Goldman Sachs estimates hyperscalers such as Microsoft, Amazon, Alphabet and Meta will spend about $5.3 trillion on AI infrastructure through 2030. Barclays analysts expect those companies to issue more than $200 billion in debt this year alone, with borrowing expected to climb further in 2027.
No one disputes the spending. The debate is what happens next.
Apollo Chief Economist Torsten Slok argued this week that borrowing on that scale is already crowding out demand for U.S. Treasurys and other fixed-income investments.
Todd Czachor, global head of fixed income research at Columbia Threadneedle, said he isn’t seeing evidence of that in the corporate bond market. “At least not yet.”
“Appetite for corporate bonds in this yield environment has been strong with non-AI related issuance being well received,” he says.
The data backs him up. The ICE BofA U.S. Corporate Index Option-Adjusted Spread, which measures how much more investors demand to lend to companies than to the U.S. government, finished June at about 0.76 percentage points, essentially unchanged from the start of the year. If investors were becoming more nervous about lending to companies, that gap would widen.
Instead, Czachor said, recent moves in corporate bond spreads have been driven more by supply chain disruptions tied to the conflict with Iran than by a flood of AI debt issuance.
That doesn’t necessarily mean Slok’s concern is misplaced. The yield on five-year Treasury Inflation-Protected Securities, a measure of the inflation-adjusted return investors earn on Treasury debt, has climbed about 0.4 percentage points since the start of the year. But Treasury yields move for many reasons, including changes in inflation expectations, Federal Reserve policy and the outlook for economic growth, making it difficult to isolate AI’s impact. Further complicating the analysis, real yields began rising more sharply around the time Kevin Warsh was confirmed as Federal Reserve chair, after he struck a more hawkish tone than some investors had expected.

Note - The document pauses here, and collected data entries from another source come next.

ML estimates for materials that may not exist (not simulated directly)

1. boron nitride (0001) (P6_3/mmc) deposited on SrMg2As2(0001) (P-3m1), fit 2: ML-r²SCAN+rVV10 (remark: this method failed a lab check) work of separation per unit area 0.37 J m-2
2. Ru on β-Ga2O3(001): ML-DFT (r2SCAN) specific interfacial energy 2.91 J m-2
3. Rb2AgCrTe4 (Fddd), (001) surface: ML-r²SCAN+rVV10 workfunction 4.25 eV
4. ordered Na2AuAs0.5P0.5 (Amm2, no. 38): ML-DFT (r2SCAN) effective mass of electrons 0.220 mₑ
5. Ga0.875In0.125As/aluminum arsenide, coherently strained to (001)-oriented Al0.9375Ga0.0625As: ML-HSE06 + spin-orbit coupling (remark: this method failed a lab check) conduction-band edge of the second layer above that of the first layer 0.27 eV
6. ordered In0.0625Ga0.9375N(211) slab (Im-3m, no. 229), from the bulk band edges: ML-hybrid DFT (HSE06) ionization potential 6.01 eV
7. amorphous silicon lanthanum aluminum oxide (Si0.4La0.32Al0.28O1.7): ML-DFT (r2SCAN) (remark: a learned potential made the glass) estimated bandgap with tail states 4.42 eV
8. AgNbO3/LaScO3 on K0.5Ag0.5NbO3(001): an ML model of a dielectric-dependent hybrid + spin-orbit coupling (remark: this method failed a lab check) conduction-band edge of the second layer above that of the first layer 3.19 eV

Estimates, from a fitted model

For each compound: ML-estimated highest phonon frequency [THz]; ML-estimated Debye temperature Θ_D [K]; ML-estimated melting point [K]
Gd3YO6 is 18.2 390 2500
AgAlSi3O8 is 36.4 471 1400
Cs2AgBiF6 is 13.2 201 950
GdCaI is 4.76 165 1400
CuSb2S4 is 10.4 212 780
CsP is 12.9 144 910
KYS2O8 is 36.3 377 1100
CaIr0.82Sn0.18O3 is 20.8 399 1700
FeCoAs is 9.39 343 1200
ordered Al0.5Ga0.5F3 is 20.5 518 1200
K3AsO8 is 26.3 301 820
Ca2BiNbO6 is 23.3 405 1800
Sn3IO4F3 is 25.2 244 1100
CaZr4P6 is 11.5 418 2100
Ba5Zr2N6 is 19.8 258 1600
HgTe3Pb3O10 is 21.0 193 1000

Brij Khurana, a fixed-income portfolio manager at Wellington Management, also doesn’t believe AI borrowing is crowding out other parts of the credit market today.
Khurana agrees AI’s financing needs are reshaping markets. He just thinks investors may be looking in the wrong place for evidence. Rather than showing up first in corporate bond spreads or Treasury yields, he believes the effects are becoming more visible in the stock market.
The Invesco KBW Bank ETF ($5.3 billion in assets) has returned 13.7% this year, outperforming the S&P 500’s 10.2% gain. The Roundhill Magnificent Seven ETF ($3.6 billion in assets), which tracks seven of the largest U.S. technology companies, is flat.
Khurana said investors have long viewed companies such as Microsoft, Amazon, Alphabet and Meta as unusually safe because they generated enormous amounts of cash and carried relatively little debt. As those companies borrow more to finance AI investments, he believes investors may be placing less faith in that financial strength than they once did. Combined debt at the four companies climbed 60% over the 12 months ended in March, rising from $333 billion to $533 billion.
He also said many investors expected private credit firms to finance much of the AI buildout. Instead, banks and public debt markets have played a larger role than many anticipated, creating more opportunities for banks to earn underwriting fees and interest income from the borrowing boom. Not everyone thinks the rally has further to run. This week, analysts at investment bank Oppenheimer downgraded several large banks, including Goldman Sachs and Morgan Stanley, and said they now prefer alternative asset managers, while maintaining a favorable outlook for banks overall.
It’s still too early to say whether AI borrowing will make it harder for governments and other companies to raise money. So far, there’s little evidence that it has. But that doesn’t mean AI isn’t changing markets. Investors just have to look beyond the bond market to see it.